### Directions for this task
Your job is to set down the stretch of entries that opens with the line containing "(HSE06) | - | 3.40 | - |" and closes with the line containing "(HSE06) | - | 2.34 | - |". Keep both end lines, copy each exactly, and add nothing.

*** Opening Input records ***

Calculated properties

| Compound | Space group | System | Method | Remark | Calculated energy band gap [eV] | measured |
|---|---|---|---|---|---|---|
| K2SeO4 | Pnma | - | hybrid DFT (HSE06) | - | 5.99 | - |
| scandium nickel silicide (ScNi4Si) | Cmmm, #65 | - | DFT (r2SCAN) | - | 0.00 | - |
| CoC6H2O4N2·4H2O | C2/c, #15 | - | hybrid DFT (HSE06) | - | 3.40 | - |
| CaNi2SiP | P4/nmm | - | DFT (r2SCAN) | - | 0.00 | - |
| layered LiCoO2 | R-3m | no spin | DFT (r2SCAN) | - | 1.91 | - |
| elpasolite dipotassium sodium aluminum hexafluoride | - | - | hybrid DFT (HSE06) | - | 9.51 | - |
| MnAg2GeS4 | I-4, #82 | - | hybrid DFT (HSE06) | - | 2.34 | - |
| magnesium zinc sulfide (Mg3ZnS4) | P-43m, #215 | - | hybrid DFT (HSE06) | - | 4.14 | - |
| Ag2Tl2GeTe4 | P2/c, #13 | - | HSE06 with spin-orbit coupling | - | 0.00 | - |
| GaOF | P41212 | - | hybrid DFT (HSE06) | - | 4.78 | - |
| HgCdSeS | Cc | - | G0W0 with spin-orbit coupling | - | 0.82 | - |
| cubic antiperovskite Mg3SbN | - | - | hybrid DFT (HSE06) | - | 1.41 | Mg3SbN (Pm-3m): smallest direct gap = 1.3 eV (film, 295 K, optical absorption onset) |
| thallium mercury tin telluride (Tl2HgSnTe4) | I-42m, #121 | - | hybrid DFT (HSE06) | - | 0.76 | - |
| Mg3Te2Se | Cc, #9 | - | hybrid DFT (HSE06) | - | 3.20 | - |
| intermetallic Sm2CoGa8 | P4/mmm, #123 | - | DFT (r2SCAN) | 4f levels left out | 0.00 | - |
| barium zirconium niobium oxide (Ba3ZrNb2O9) | P-3m1, #164 | - | hybrid DFT (HSE06) | - | 0.00 | - |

*** Closing Input records ***

### Exercise solution
| CoC6H2O4N2·4H2O | C2/c, #15 | - | hybrid DFT (HSE06) | - | 3.40 | - |
| CaNi2SiP | P4/nmm | - | DFT (r2SCAN) | - | 0.00 | - |
| layered LiCoO2 | R-3m | no spin | DFT (r2SCAN) | - | 1.91 | - |
| elpasolite dipotassium sodium aluminum hexafluoride | - | - | hybrid DFT (HSE06) | - | 9.51 | - |
| MnAg2GeS4 | I-4, #82 | - | hybrid DFT (HSE06) | - | 2.34 | - |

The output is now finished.